Just out of curiosity, is there a compelling reason not to cache the kernel code in the
program objects, and then quickly returning repeated calls? I generally wouldn’t expect
calling a method repeatedly to be significant slower than getting a copy and then calling
it. I guess what you’re saying is that I shouldn’t think of “pgm.sum” as a method, but
rather as an argument-less function that returns a method? In this case shouldn’t I
expect the syntax to be “sum_knl = prg.sum()”?
PS: Thanks for writing pyopencl — it has made my life much easier!
On Feb 13, 2016, at 6:42 PM, Andreas Kloeckner
Dustin Kleckner <dustinkleckner(a)gmail.com> writes:
> I’ve been using pyopencl for awhile for various simulation/data processing tasks. I
recently upgraded to a new computer, and noticed things were considerably slower.

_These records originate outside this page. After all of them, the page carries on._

[r²SCAN+rVV10] C30H20Co2N6O8 (P-1): stiffness coefficient c45 = -3.2 GPa, stiffness coefficient c46 = -3.0 GPa, stiffness coefficient c56 = 3.9 GPa
[r2SCAN] TiTaMo (#156): interband contribution to ε_2 at 3 eV = 22, interband contribution to ε_2 at 5 eV = 17
[r²SCAN+rVV10] C12H10Ho2O16 (#2): distance between the nearest hydrogen and oxygen atoms = 0.97 angstrom, distance between the nearest hydrogen and carbon atoms = 1.09 angstrom, distance between the nearest carbon and oxygen atoms = 1.24 angstrom, minimum C–C interatomic distance = 1.39 angstrom, distance between the nearest holmium and oxygen atoms = 2.27 angstrom
[r²SCAN + spin-orbit coupling] NaMg3Al6Si6O18(BO3)3(OH)4 (#160): valence-band spin splitting = 0.00 meV, spin splitting of the conduction band = 0.00 meV
[r2SCAN] Pd6PtCu5 (#10): interband contribution to ε_2 at 3 eV = 10, interband contribution to ε_2 at 5 eV = 5.9
[r2SCAN] LaSn3 (#194): minimum Sn–Sn interatomic distance = 3.10 angstrom, distance between the nearest lanthanum and tin atoms = 3.41 angstrom
[r²SCAN+rVV10] KNaNpBr6 (#163): conduction-band effective mass parallel to the ab plane = 41 mₑ, electron m* (∥ c) = 29 mₑ
[r²SCAN+rVV10] C8H5F6NO4S2 (#43): atomic volume = 11.6 Å³ per atom
[r²SCAN+rVV10 shifted to the HSE06 gap] H2O (#20): RI at 589 nm (along a) = 1.39, n (E ∥ b, λ = 589 nm) = 1.42, c-axis refractive index at 589 nm = 1.43 [lab value: H2O (ice I, P63/mmc): refractive index = 1.309 (at 589 nm, in the basal plane, 270 K); H2O (ice, P63/mmc): refractive index = 1.313 (at 589.3 nm, along c, 273 K)]
[r²SCAN+U+rVV10] LiIn2VCl5 (#36): Li-site V_zz = 0.089 ×10²¹ V/m², (V_xx − V_yy)/V_zz at the Li site = 0.76, Li quadrupolar coupling constant C_Q (absolute value) = 0.086 MHz, highest Li NQR frequency = 0.047 MHz, V-site V_zz = 0.70 ×10²¹ V/m², (V_xx − V_yy)/V_zz at the V site = 0.10
[r²SCAN + spin-orbit coupling] Cd3(C4O4)2(OH)2 (#12): valence-band spin splitting = 0.00 meV, VB spin-splitting coefficient α = 0.00 eV Å, spin splitting of the conduction band = 0.00 meV, conduction-band spin-splitting coefficient α = 0.00 eV Å
[r²SCAN+U] Ce2Br5 (#11): electron effective mass m_n* (density of states) = 15 mₑ, N_C (300 K) = 1.4e+21 per cm³, energy of the next same-spin conduction band above the lowest conduction band = 0.00 eV, opposite-spin CB edge relative to the overall CB minimum = 0.35 eV, m_h = 4.7 mₑ, effective hole mass for density of states calculations = 2.7 mₑ
[r2SCAN] IrPt (#129): interband contribution to ε_2 at 3 eV = 14, interband contribution to ε_2 at 5 eV = 5.3
[r2SCAN] BaMg3Zn2 (#191): optical reflectivity R at 450 nm = 70 %, optical reflectivity R at 550 nm = 68 %, optical reflectivity R at 633 nm = 72 %, optical reflectivity R at 650 nm = 73 %
[r²SCAN+U] EuIn2As2 (P63/mmc): site-averaged Eu spin moment (incl. induced contributions) = 6.98 μ_B
[r2SCAN] La3NiPd3 (Imm2): DOS at E_F = 0.69 per eV per atom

DFT results

| formula | space group | theory | E<sub>f</sub> [eV per atom] |
|---|---|---|---|
| CsAuCl<sub>2</sub> | No. 166 | r2SCAN+rVV10 | -1.24 |
| Ag<sub>3</sub>Ru(NH<sub>3</sub>)<sub>6</sub>(CN)<sub>6</sub>·2H<sub>2</sub>O | No. 2 | r2SCAN+rVV10 | -0.20 |
| CaY5Zn6 | Cmmm | DFT-r2SCAN | -0.36 |
| BaMnSe3 | C2/c | r2SCAN+rVV10 | -1.36 |
| Hf4Pd15In | P4/mmm | DFT-r2SCAN | -0.83 |
| In<sub>5</sub>GaS<sub>8</sub> | No. 82 | DFT-r2SCAN | -0.65 |
| Rh<sub>4</sub>PtZn<sub>2</sub>Ga | No. 123 | DFT-r2SCAN | -0.39 |
| Sr3RhPd | P21/c | DFT-r2SCAN | -0.33 |
| SrLaNi2Ge4 | #38 | DFT-r2SCAN | -0.68 |
| Rb<sub>2</sub>YNpSe<sub>4</sub> | No. 10 | r2SCAN+rVV10 | -1.92 |
| Na3Cr2NpSe6 | C2/m | DFT-r2SCAN | -1.30 |
| Rb<sub>3</sub>AcBi<sub>2</sub>S<sub>6</sub> | No. 12 | r2SCAN+rVV10 | -1.35 |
At the PBEsol level, a Re dopant on a Zn site in hexagonal ZnS (substituted fraction x = 1/24) shows a calculated widest gap near the Fermi level of 1.411 eV and a calculated gap between filled and empty levels of 0.000 eV. Experimentally, undoped ZnS (2H, P63mc) has a band gap of 3.91 eV (2 K, gap at Gamma).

First-principles data

r2SCAN+rVV10 predicts that monoclinic NbS4 (space group #15) has a hole mass (at 15° from the normal to the bc plane) of 0.36 m_e, a hole mass (at 15° from c) of 3.0 m_e and a hole mass (along b) of 9.0 m_e. r2SCAN gives KZnInF6 (space group P-31c) a hole mass (in the ab plane) of 22 m_e. r2SCAN predicts that K2PbTeO6 (space group R3) has a hole mass (in the ab plane) of 16 m_e and a hole mass (along c) of 38 m_e. r2SCAN+rVV10 predicts that rhombohedral Na2Ti(OH)6 (space group #148) has a hole mass (in the ab plane) of 10 m_e and a hole mass (along c) of 8.4 m_e. r2SCAN+rVV10 gives monoclinic CsNbOCl4 (space group #5) a hole mass (at 8° from a) of 1.8 m_e, a hole mass (along b) of 4.9 m_e and a hole mass (at 8° from the normal to the ab plane) of 5.2 m_e. r2SCAN+rVV10 predicts that monoclinic CsBeI3 (space group #12) has a hole mass (at 4° from [10−1]) of 0.80 m_e, a hole mass (along b) of 2.4 m_e and a hole mass (at 21° from the normal to the ab plane) of 8.3 m_e. r2SCAN+U predicts that Zn2MnSbO6 (space group P21/m) has a hole mass (along b) of 3.0 m_e and a hole mass (along a) of 3.1 m_e. r2SCAN+rVV10 predicts that K2Cu2MgCl6 (space group C2/m) has a hole mass (along b) of 1.4 m_e and a hole mass (at 2° from a) of 5.5 m_e. r2SCAN gives tetragonal Li10Zn4O9 (space group #137) a hole mass (in the ab plane) of 3.2 m_e and a hole mass (along c) of 3.4 m_e. r2SCAN+U+rVV10 gives rhombohedral Mn3PdO8 (space group #166) a hole mass (in the ab plane) of 3.7 m_e and a hole mass (along c) of 4.5 m_e. r2SCAN predicts that larsenite (PbZnSiO4) has a hole mass (along a) of 3.3 m_e, a hole mass (along c) of 3.5 m_e and a hole mass (along b) of 29 m_e. r2SCAN gives CeNpS3 (space group Pnma) a hole mass (along b) of 44 m_e.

Compound; Symmetry; Case; Method; Theoretical direct gap Eg,dir [eV]; experiment
CaAl2Si2-type BaMg2As2; P-3m1; -; DFT-PBE; 1.404; -
LiF; Fm3̄m; under uniaxial strain of +3% in the [001] direction, other dimensions fixed; GW (G0W0@PBEsol); 13.20; unstrained LiF (Fm-3m): band gap = 13.7 eV (single crystal, direct)
wurtzite SiGe; P63mc; -; GW (G0W0@PBE); 1.087; -
rock-salt SrSe; -; -; LDA+SOC; 2.344; smallest direct gap = 4.47 eV (NaCl type, single crystal, 2 K, direct gap at X point)
3C-SiC; F-43m; -; PBE0; 6.492; smallest direct gap = 6.0 eV (cubic, 300 K)
AlH₃; R3̄c; P = 10 GPa; GW (G0W0@PBE); 5.317; AlH3 (R-3c) at ambient pressure: optical gap = 3.72 eV (powder, UV-vis diffuse reflectance absorption edge)
rock-salt SrTe; Fm3̄m; P = 0.5 GPa; GW (G0W0@PBE); 3.536; SrTe (Fm-3m) at ambient pressure: smallest direct gap = 3.6 eV (optical spectroscopy)
zinc-blende ZnS; -; -; PBEsol+D3(BJ); 1.990; band gap = 3.68 eV (zinc blende, direct, bulk)
NaNCO; R3m; P = 4 GPa; GLLB-SC; 8.292; -
wurtzite MgO; P63mc; on the lattice of ZnO; GW (G0W0@PBEsol); 5.964; unstrained MgO (Fm-3m): band gap = 7.8 eV (direct)
beta-KBiS₂; -; -; HSE06@PBE; 2.459; KBiS2 (alloy, Fm-3m): band gap = 1.23 eV (diffuse reflectance)
YScAlN₃; P3m1; -1% (0001) biaxial strain; DFT (LDA); 1.339; -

> After some experimentation, I tracked this down to the version of pyopencl I was
using. The updated version (2015.2.4; most recent on pypi) takes significantly longer to
queue a function call (~1.5 ms) than the old version (2015.1, ~0.03 ms). Both times come
from the same machine*. Profiling indicates that the newer version is making lots of
function calls the old version did not. FYI, the code I used to test this is below
(adapted from documentation).
> For my purposes, this is slightly alarming: my code makes lots of kernel calls, in
which case the new version is 50x slower for small data sets!
> Is this something that has been/will be fixed in newer versions of pyopencl? Is
there a workaround? Of course, for the time being I can use the old version, but I’d
rather not be stuck with it.
> If needed, I can provide the profiler output.
tl;dr: Hang on to the kernel object, i.e. 'sum_knl = prg.sum'. It's used
for caching stuff.
PyOpenCL 2015.2 generates custom Python code to make kernel invocation
*faster* (not slower). Generating this code (which gets attached to the
kernel object, prg.sum) takes time, and every time you call 'prg.sum',
you get a new kernel object. So you're likely mainly benchmarking the
generation (and compilation) of the invoker code.